AGA Language as an intermediate representation of Alan

Alan Graphcode Assembler is a text representation of the Alan's VM binary format, AGC.

The syntax looks like assembly, perl, graphviz, rust, and python were put in a blender. As the cyclomatic complexity of an assembler (syntactically) is low, the various symbols within AGA borrowed from the above four are meant to produce a "dense-but-legible" syntax.

The format follows a header-and-body pattern, with 5 distinct header types.

Identity Header

The first header is also required in every Alan Graphcode Assembly file, is required to be the first header in the file, and has no body. It simply declares that this is an Alan Graphcode Assembler file:

Alan Graphcode Assembler v0.0.1

Global Memory Header

The global memory header, globalMem, is required to be the next header if there is any global memory to declare.
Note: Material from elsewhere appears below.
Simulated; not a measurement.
{"material": "amorphous InGaZnO₄", "defect": "Ir in place of In", "method": "These results are calculated by density functional theory, in the hybrid HSE06 unless a key names another functional. The film is modelled by 6 periodic cells, with no surface, which were chosen from 8 for a low energy and a wide gap. First the learned potential PET-MAD-S 1.6 quenched them from the melt at about 60 K/ps, with springs to keep hot anions from pairing. r²SCAN then aged each by keeping whichever of over 100 local disturbances lowered it, and r²SCAN+rVV10 relaxed it to zero stress. Plain r²SCAN then relaxed its atoms once more. Each site is a random In atom of a cell. The film only relaxes about the defect, and isn't melted or annealed with it, so an impurity that was there during growth may be bonded otherwise. Our plane-wave PAW DFT code relaxed each charge at fixed volume and spin, first in r²SCAN (500 eV) from distorted starts and from the neighbouring charges' structures, and then in HSE06 (450 eV) from the best of those, at the k-point (¼, ¼, ¼), with Γ too for the band edges. Spin–orbit coupling and zero-point motion are left out. Charged cells have Kumagai and Oba's correction, and vertical levels that of Gake et al., both in our own code, with the film's dielectric constants from perturbation theory in r²SCAN, at Γ in one to three of its cells.", "known_error": "In our tests, mostly on vacancies, H and main-group guests in oxides and nitrides, a site's thermodynamic level in HSE06 moved by 0.05 eV in VASP at the same structures (root mean square), by 0.2 in a cell four times as large, and by 0.2 with 60% more starts, which moved a mean of six sites by 0.1. Most hardly moved, and a few by 1 eV or more. Those starts moved HSE06's vertical levels by 0.4 eV, and formation energies in both HSE06 and r²SCAN by 0.2, apart from two sites in Si₃N₄. Where we compared them, HSE06's gaps of such cells lay from about 1.5 eV under measured ones (SiO₂ and AlN) to about 1 over (Nb₂O₅), so whether a level near an edge is in a real film's gap isn't settled.", "check_against_measurements": "In HSE06, eleven vertical levels in amorphous oxides were 0.9 eV from measured absorption, photoemission and detrapping energies (root mean square), which misses our bar of 0.6, though an absorption also has the attraction that these leave out. The error in a change was 1.2 eV, against 2.1 for predicting none. HSE06's thermodynamic levels in two silicate glasses failed against redox potentials in melts: under 80% of pairs were in order, and changes were worse than predicting none. A melt compensates each charge and these cells don't, and the errors follow the defect's charge, by about 1 eV for each unit.", "definitions": "A level is the Fermi level at which two relaxed charges are equal in energy, whatever barrier lies between them. A vertical level keeps the atoms of its first charge, and has no attraction between electron and hole. Each method's edges are its own highest filled and lowest empty levels of the same cell with nothing added. They can be tail states, and they and the film's own traps can lie on the miscoordinated atoms that a fast quench leaves. U is the level at which a charge gains an electron less that at which it loses one. It is given only at sites where every carrier is on or beside the defect, and the spin on the Ir changes in both steps with no bond between anions made or broken, so its mean needn't be the difference of the mean levels. A carrier counts as spread if under about half of it lies in a sphere of 15 atoms' volume. So small a cell can't hold a shallow, hydrogen-like state. A state with no unpaired electron is spin-restricted. Each method has its own state of each charge, which is the lowest that it found, except that one with a spread carrier has to be 0.7 eV lower to count, and one with a carrier trapped elsewhere 0.5 eV. Charges that weren't tried can be lower, as the film itself can trap further carriers. A bond is any contact within 0.45 Å of the covalent radii's sum that no third atom bridges at over 80°. Formation energies have the Fermi level at the method's own valence edge, and exchange atoms with fcc Ir and tetragonal In. They leave out what the glass itself gained, where undoing the defect shows a gain. If the Ir held all the change, its formal valence would be the charge plus 3. An atom's spin or share is that in its Voronoi cell.", "charges_tried": ["+2", "+1", "0", "−1", "−2"], "site": "4 of 6", "place_angstrom": [2.72, 9.09, 8.07], "bonds_of_the_In_that_was_there_in_r2scan": "O at 2.08, O at 2.08, O at 2.18, O at 2.20, O at 2.23 Å", "the_host_cells_atoms_by_number_of_bonds_in_r2scan": {"Ga": {"4": 9, "5": 5, "6": 1}, "In": {"5": 5, "6": 10}, "O": {"3": 24, "4": 36}, "Zn": {"4": 11, "5": 4}}, "structure_before_relaxing_made_from_the_r2scan_host": {"lattice_angstrom": [[10.903, -0.011, -0.027], [-0.012, 10.698, -0.102], [-0.027, -0.1, 10.955]], "positions_angstrom": {"Ga1": [5.69, 5.49, 4.15], "Ga2": [9.83, 1.01, 4.79], "Ga3": [9.52, 4.23, 11.1], "Ga4": [4.11, -0.54, 3.29], "Ga5": [3.78, 9.61, 0.17], "Ga6": [2.34, 6.7, 9.95], "Ga7": [9.78, 8.36, 5.24], "Ga8": [8.16, 7.44, -0.08], "Ga9": [10.02, 4.22, 5.88], "Ga10": [1.46, 1.82, 6.13], "Ga11": [1.55, 4.39, 7.52], "Ga12": [-0.01, 6.71, 0.47], "Ga13": [7.14, 2.9, 5.71], "Ga14": [5.01, 8.21, 5.47], "Ga15": [5.27, 1.11, 8.09], "In16": [8.59, 1.51, 8.51], "In17": [6.26, 4.55, 12.26], "In18": [7.21, 10.22, 10.59], "In19": [3.75, 6.66, 1.92], "In20": [1.58, 0.93, 1.96], "In21": [7.14, 10.53, 5.3], "In22": [9.68, 1.56, 0.81], "In23": [7.26, 4.57, 8.95], "In24": [11.16, 9.44, 10.3], "In25": [0.88, 8.36, 2.6], "In26": [9.12, 5.59, 3.28], "In27": [4.13, 5.8, 7.1], "In28": [4.2, 4.17, -1.23], "In29": [3.87, 2.98, 3.33], "O30": [9.85, 7.59, 10.16], "O31": [3.21, 2.49, 10.66], "O32": [10.76, 5.06, 7.33], "O33": [8.02, 0.63, 1.49], "O34": [9.54, 3.87, 1.92], "O35": [7.96, 1.67, 4.49], "O36": [6.08, 3.6, 10.45], "O37": [9.01, 0.54, 6.68], "O38": [3.69, 0.23, 8.37], "O39": [5.23, 7.38, 3.78], "O40": [9.3, 10.7, 9.89], "O41": [10.69, 9.85, 1.39], "O42": [1.63, 2.57, 7.81], "O43": [3.7, 7.79, 6.78], "O44": [4.45, 4.93, 2.85], "O45": [3.91, 9.66, 4.97], "O46": [2.21, 10.51, 0.02], "O47": [7.72, 8.63, 1.25], "O48": [5.56, 3.63, 4.93], "O49": [2.52, 4.99, 6.0], "O50": [9.61, 8.48, 7.1], "O51": [2.04, 9.99, 3.12], "O52": [8.32, 4.37, 5.25], "O53": [5.74, 2.71, 2.07], "O54": [2.07, 6.73, 3.03], "O55": [0.3, 5.04, -0.19], "O56": [-0.04, 4.95, 4.36], "O57": [3.71, 8.11, 9.82], "O58": [3.05, 5.4, 11.16], "O59": [10.59, 1.43, 3.07], "O60": [8.25, 6.23, 7.98], "O61": [0.65, 8.06, 4.85], "O62": [8.11, 5.48, 10.88], "O63": [6.79, 0.59, 8.94], "O64": [1.24, 7.59, 8.7], "O65": [5.65, 6.68, 0.85], "O66": [0.68, 2.01, 0.3], "O67": [3.73, 1.06, 2.41], "O68": [1.96, 3.17, 2.44], "O69": [5.79, 6.15, 5.9], "O70": [6.55, 8.85, 6.33], "O71": [7.79, 3.18, 7.49], "O72": [5.41, 5.67, 8.77], "O73": [10.7, 2.55, 5.58], "O74": [2.7, 5.26, 8.66], "O75": [1.02, 10.36, 8.58], "O76": [4.71, 2.93, 8.02], "O77": [8.9, 2.84, 10.13], "O78": [7.13, 5.43, 2.98], "O79": [0.73, 0.15, 5.84], "O80": [7.06, 8.27, 9.62], "O81": [9.15, 9.87, 4.26], "O82": [2.93, 2.13, 5.09], "O83": [6.08, 10.27, 3.39], "O84": [8.66, 7.05, 4.75], "O85": [10.09, 7.01, 2.05], "O86": [5.94, 1.32, 6.31], "O87": [4.17, 8.82, 1.79], "O88": [1.47, 7.77, 0.44], "O89": [5.23, 10.69, 0.02], "Zn90": [7.69, 8.19, 7.76], "Zn91": [10.29, 6.86, 8.16], "Zn92": [1.55, 6.1, 4.72], "Zn93": [0.2, 3.35, 3.21], "Zn94": [1.78, 3.77, 0.58], "Zn95": [10.51, 10.23, 7.29], "Zn96": [5.43, 7.18, 9.97], "Zn97": [4.33, 2.7, 6.2], "Zn98": [8.96, 9.74, 2.29], "Zn99": [1.98, 9.57, 5.04], "Zn100": [7.74, 6.07, 6.13], "Zn101": [6.83, 1.35, 2.84], "Zn102": [2.18, 1.23, 9.48], "Zn103": [4.72, 1.74, 0.7], "Zn104": [6.16, 8.3, 2.34], "Ir105": [2.72, 9.09, 8.07]}}, "gap_in_hse06_ev": 2.78, "gap_in_r2scan_ev": 1.63, "levels": [{"charges": "+2/+1", "above_valence_edge_in_hse06_ev": 1.19, "below_conduction_edge_in_hse06_ev": 1.59, "above_valence_edge_in_r2scan_ev": 0.42}, {"charges": "+1/0", "above_valence_edge_in_hse06_ev": 1.9, "below_conduction_edge_in_hse06_ev": 0.88, "above_valence_edge_in_r2scan_ev": 1.17}, {"charges": "0/−1", "above_valence_edge_in_hse06_ev": 3.11, "below_conduction_edge_in_hse06_ev": -0.33, "above_valence_edge_in_r2scan_ev": 2.35, "notes_on_hse06": ["Here it lies above the conduction edge, so charge −1 is at best metastable."]}, {"charges": "−1/−2", "above_valence_edge_in_hse06_ev": 3.73, "below_conduction_edge_in_hse06_ev": -0.94, "above_valence_edge_in_r2scan_ev": 2.97, "notes_on_hse06": ["Here it lies above the conduction edge, so charge −2 is at best metastable."]}], "vertical_levels": [{"from_charge": "+2", "to_charge": "+1", "above_valence_edge_in_hse06_ev": 2.67, "below_conduction_edge_in_hse06_ev": 0.11}, {"from_charge": "+1", "to_charge": "+2", "above_valence_edge_in_hse06_ev": 0.09, "below_conduction_edge_in_hse06_ev": 2.69}, {"from_charge": "+1", "to_charge": "0", "above_valence_edge_in_hse06_ev": 3.08, "below_conduction_edge_in_hse06_ev": -0.3, "notes_on_hse06": ["Here it lies within the conduction band."]}, {"from_charge": "0", "to_charge": "+1", "above_valence_edge_in_hse06_ev": 0.96, "below_conduction_edge_in_hse06_ev": 1.82}, {"from_charge": "−1", "to_charge": "0", "above_valence_edge_in_hse06_ev": 2.18, "below_conduction_edge_in_hse06_ev": 0.6}, {"from_charge": "−2", "to_charge": "−1", "above_valence_edge_in_hse06_ev": 2.74, "below_conduction_edge_in_hse06_ev": 0.04}], "u_by_charge_in_hse06_ev": {"+1": 0.71, "0": 1.21, "−1": 0.61}, "gained_by_the_glass_itself_in_hse06_ev": 0.37, "gained_by_the_glass_itself_in_r2scan_ev": 0.49, "states_in_hse06": [{"charge": "+2", "unpaired_electrons": 2, "carriers": "on or beside the defect", "lowest_of_the_charges_tried_at_fermi_levels": "below 1.19 eV", "formation_energy_in_r2scan_ev": 1.15, "correction_included_in_hse06_ev": 0.38, "bonds_of_the_added_Ir": "O at 1.80, O at 1.90, O at 1.92, O at 1.99, O at 2.05 Å", "atoms_with_most_spin": [{"atom": "Ir105", "spin": 1.06}, {"atom": "O38", "spin": 0.38, "from_the_added_atom_angstrom": 1.8, "bonds": "Ir at 1.80, Zn at 1.96 Å"}, {"atom": "O64", "spin": 0.34, "from_the_added_atom_angstrom": 1.9, "bonds": "Ir at 1.90, Ga at 2.09, Zn at 2.13 Å"}], "other_minima": [{"uncorrected_energy_over_this_in_hse06_ev": 0.27, "unpaired_electrons": 2}], "unpaired_electrons_tried_in_either_method": [0, 2, 4], "starts": {"HSE06": 2, "r²SCAN": 36}, "largest_force_ev_per_angstrom": 0.045, "relaxed_positions_of_atoms_that_moved_over_0.15_angstrom": {"Ga3": [10.23, 3.87, 10.89], "Ga4": [4.04, -0.73, 3.29], "Ga5": [3.62, 9.69, 0.15], "Ga6": [1.79, 6.37, 10.14], "Ga8": [6.92, 7.31, 0.08], "Ga12": [-1.11, 6.85, 0.12], "Ga14": [5.03, 8.04, 5.65], "Ga15": [5.84, 1.9, 8.06], "In16": [8.74, 1.62, 8.58], "In17": [6.27, 4.32, 12.32], "In20": [1.65, 0.86, 2.24], "In21": [7.29, 10.46, 5.45], "In22": [9.8, 1.32, 1.05], "In23": [7.45, 4.7, 9.06], "In25": [0.92, 8.14, 2.36], "In26": [9.16, 5.68, 3.08], "In27": [4.52, 4.69, 6.79], "In28": [4.24, 4.35, -1.13], "In29": [3.97, 2.89, 3.65], "O30": [9.72, 7.99, 9.74], "O32": [10.84, 5.15, 7.2], "O34": [9.73, 4.02, 1.73], "O38": [3.29, -0.16, 7.64], "O40": [9.38, 10.96, 10.0], "O42": [1.43, 2.56, 7.92], "O43": [3.93, 7.86, 7.21], "O45": [3.83, 9.47, 5.01], "O46": [2.12, 10.79, 0.16], "O47": [7.44, 8.66, 1.23], "O48": [5.51, 3.7, 5.06], "O51": [2.02, 9.76, 3.1], "O52": [8.32, 4.35, 5.41], "O53": [5.72, 2.58, 2.21], "O55": [0.11, 5.59, -0.51], "O57": [3.55, 8.39, 9.63], "O58": [2.89, 5.36, 11.34], "O61": [0.59, 7.93, 4.77], "O62": [8.12, 5.85, 10.88], "O63": [6.88, 0.79, 9.02], "O64": [1.35, 7.58, 8.48], "O65": [5.51, 6.36, 0.69], "O66": [0.51, 2.5, 0.17], "O67": [3.76, 0.96, 2.63], "O68": [2.03, 2.99, 2.66], "O71": [7.28, 3.07, 7.55], "O72": [5.44, 5.54, 8.58], "O74": [2.56, 5.21, 8.85], "O76": [4.4, 2.99, 8.04], "O77": [9.05, 3.38, 9.61], "O80": [6.68, 8.34, 9.55], "O82": [3.01, 1.87, 5.27], "O83": [6.02, 10.25, 3.6], "O84": [8.58, 7.05, 4.59], "O85": [9.91, 7.27, 1.9], "O88": [1.4, 7.94, 0.29], "O89": [5.1, 10.74, -0.04], "Zn90": [7.83, 8.2, 7.94], "Zn94": [2.18, 3.76, 0.93], "Zn96": [5.09, 7.42, 8.72], "Zn97": [4.16, 0.53, 6.02], "Zn98": [8.94, 9.48, 2.24], "Zn99": [1.81, 9.43, 5.01], "Zn101": [6.84, 1.21, 2.91], "Zn102": [1.87, 1.54, 9.69], "Zn103": [4.64, 1.7, 0.83], "Zn104": [6.22, 8.52, 2.67], "Ir105": [2.56, 8.99, 8.11]}}, {"charge": "+1", "unpaired_electrons": 1, "carriers": "on or beside the defect", "lowest_of_the_charges_tried_at_fermi_levels": "above 1.19 eV and below 1.90 eV", "formation_energy_in_r2scan_ev": 1.57, "correction_included_in_hse06_ev": 0.05, "bonds_of_the_added_Ir": "O at 1.75, O at 1.88, O at 1.92, O at 2.04, Zn at 2.78 Å", "atoms_with_most_spin": [{"atom": "Ir105", "spin": 0.59}, {"atom": "O64", "spin": 0.29, "from_the_added_atom_angstrom": 1.7, "bonds": "Ir at 1.75, Zn at 2.18 Å"}, {"atom": "O38", "spin": 0.13, "from_the_added_atom_angstrom": 1.9, "bonds": "Ir at 1.88, Zn at 2.00, Zn at 2.03 Å"}], "other_minima": [{"uncorrected_energy_over_this_in_hse06_ev": 0.09, "unpaired_electrons": 3}, {"uncorrected_energy_over_this_in_hse06_ev": 0.33, "unpaired_electrons": 3}], "unpaired_electrons_tried_in_either_method": [1, 3, 5], "starts": {"HSE06": 5, "r²SCAN": 29}, "largest_force_ev_per_angstrom": 0.04, "relaxed_positions_of_atoms_that_moved_over_0.15_angstrom": {"Ga3": [10.15, 3.85, 10.75], "Ga4": [4.0, -0.73, 3.33], "Ga5": [3.67, 9.44, 0.17], "Ga6": [2.06, 6.42, 10.35], "Ga8": [6.99, 7.2, 0.08], "Ga9":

The body of the global memory is a key-value set of addresses and constants.

Addresses in global memory are declared with a prefixed @ symbol with negative values from -1 to -2^63 + 1 corresponding to the 0th to nth valid bytes of the global memory. Negative numbers are used to distinguish them from the virtual addresses within the handlers and closures defined later on.

These numbers corresponding to exactly the byte offsets necessary to pack the global memory into the final binary is currently the case but may change in the future, since it demands the developer know about details of the final binary format that they don't care about, such as strings being stored in AGC as pascal-style strings with a 64-bit integer length header and zero-padded at the end to reach an even 64-bit sizing in global memory but the length value being the raw string length without the zero-padding. Moving this work to the agatoagc layer is likely.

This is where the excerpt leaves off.